To better understand rock layers (Geologic Time)…
LET’S BREAK IT DOWN!
Sedimentary rock is made from sediment that has been layered on top of each other and then pressed together, usually by more sediment. Many fossils are found in this type of rock because it was easily covered by the sediment and the rock was compressed around the organism.
The KT Boundary
The KT boundary is a rock layer that appears across Earth. The KT boundary was created when a meteor hit Earth, sending dust and other particles into the air. There was so much dust it covered Earth and led to the mass extinction of many living things. Scientist have found an abundance of fossils of living things, including dinosaurs, below the KT layer, but very few fossils appear in the layer on top of the KT layer.
Fossils Help Determine Earth’s History
Scientists use fossils to help determine what kinds of organisms lived on Earth and when they lived here. Fossils also help scientists determine how the surface of Earth has changed over time. For example, scientists have found the fossil remains of aquatic life up in the mountains, indicating that rock layer used to be close to water and has been moved over thousands of years.

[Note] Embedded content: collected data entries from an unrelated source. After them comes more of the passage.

Mg₄Pd₄GeSb₃ (P4̄3m, cubic) / r2SCAN+rVV10 / G: 33 GPa / modulus of elasticity in tension: 90 GPa
La3SnO6 (R-3) / r²SCAN / G: 38 GPa / modulus of elasticity in tension: 103 GPa
TiFe₄Co₂Al₂Si₃ (P3̄m1, trigonal) / r²SCAN / G: 160 GPa / modulus of elasticity in tension: 394 GPa
CsSnBi (Pnma) / r²SCAN / G: 4 GPa / modulus of elasticity in tension: 11 GPa
Li₂CaSn₂Te₄ (R3̄m, rhombohedral) / r2SCAN+rVV10 / G: 22 GPa / modulus of elasticity in tension: 55 GPa
Re₂SiO₆ (P3̄1m, trigonal) / GGA-PBEsol / G: 205 GPa / modulus of elasticity in tension: 508 GPa
SrTeO₃ (Pbca, orthorhombic) / r²SCAN / G: 17 GPa / modulus of elasticity in tension: 44 GPa
LiAlSnS₄ (I4̄, tetragonal) / r2SCAN+rVV10 / G: 18 GPa / modulus of elasticity in tension: 45 GPa
NbON (Pbca, orthorhombic) / r2SCAN+rVV10 / G: 130 GPa / modulus of elasticity in tension: 339 GPa
LiAgCdSnSe4 (I-4) / r²SCAN / G: 14 GPa / modulus of elasticity in tension: 37 GPa
SrPbO₂ (P2₁/m, monoclinic) / r2SCAN+rVV10 / G: 19 GPa / modulus of elasticity in tension: 48 GPa
CuV2O6 (P-1) / r2SCAN+U / G: 28 GPa / modulus of elasticity in tension: 68 GPa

Computed values

In the lab, Ni2Ge (Pnma) shows a formation enthalpy of -111 kJ/mol.
Q: What does PW91 give for Ni<sub>2</sub>Ge (P6<sub>3</sub>/mmc) (remark: doubtful: it includes the strain energy of another functional's geometry)?
A: The formation energy per atom is -0.18 eV atom⁻¹.

Q: What does PET-OMat-S (machine-learned potential) give for CuRu<sub>3</sub> (Pm-3m)?
A: The formation energy per atom is 0.36 eV atom⁻¹.

Q: What does DFT (r2SCAN) give for Sc<sub>3</sub>Al<sub>2</sub>N<sub>5</sub> (Immm) (remark: doubtful: it includes the strain energy of another functional's geometry)?
A: The formation energy per atom is -1.78 eV atom⁻¹.

Task: estimate the LAK result for HfZrV<sub>2</sub>Te<sub>8</sub> (P2/m) (remark: doubtful: it includes the strain energy of another functional's geometry).
Answer: formation energy per atom -0.51 eV atom⁻¹

Task: estimate the DFT (PBEsol) result for HfTiSi2 (Pmc21).
Answer: formation energy per atom -0.85 eV atom⁻¹

Measurements on Ni2B (I4/mcm) find a formation enthalpy of -63.8 kJ/mol, or -0.22 eV/atom (tetragonal, 298 K).
Task: estimate the DFT (PBEsol) result for Ni<sub>2</sub>B (I4/mcm).
Answer: formation energy per atom -0.34 eV atom⁻¹

Task: estimate the DFT (LDA) result for a sheet of Ga4N3Cl3 (Cm) (1 layer) (remark: doubtful: it includes the strain energy of another functional's geometry).
Answer: formation energy per atom -0.73 eV atom⁻¹

Task: estimate the SCAN result for TaVO<sub>5</sub> (Pnma) (remark: doubtful: it includes the strain energy of another functional's geometry).
Answer: formation energy per atom -2.84 eV atom⁻¹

Careers in Science: Paleontologist
Paleontologists are scientists that study fossils and rock layers. Paleontologists investigate rock layers all over Earth to help put together Earth’s history and the history of the organisms that lived here in the past. By carefully digging through the rock layers, they have uncovered organisms no one ever knew existed.
Careers in Science: Geologist
Geologist are scientists that study the composition of Earth, including land formations and rock layers. Some geologists specialize in studying natural hazards like earthquakes, volcanoes and landslides. Geologist may also look for oil, gas, mineral ores and other natural resources.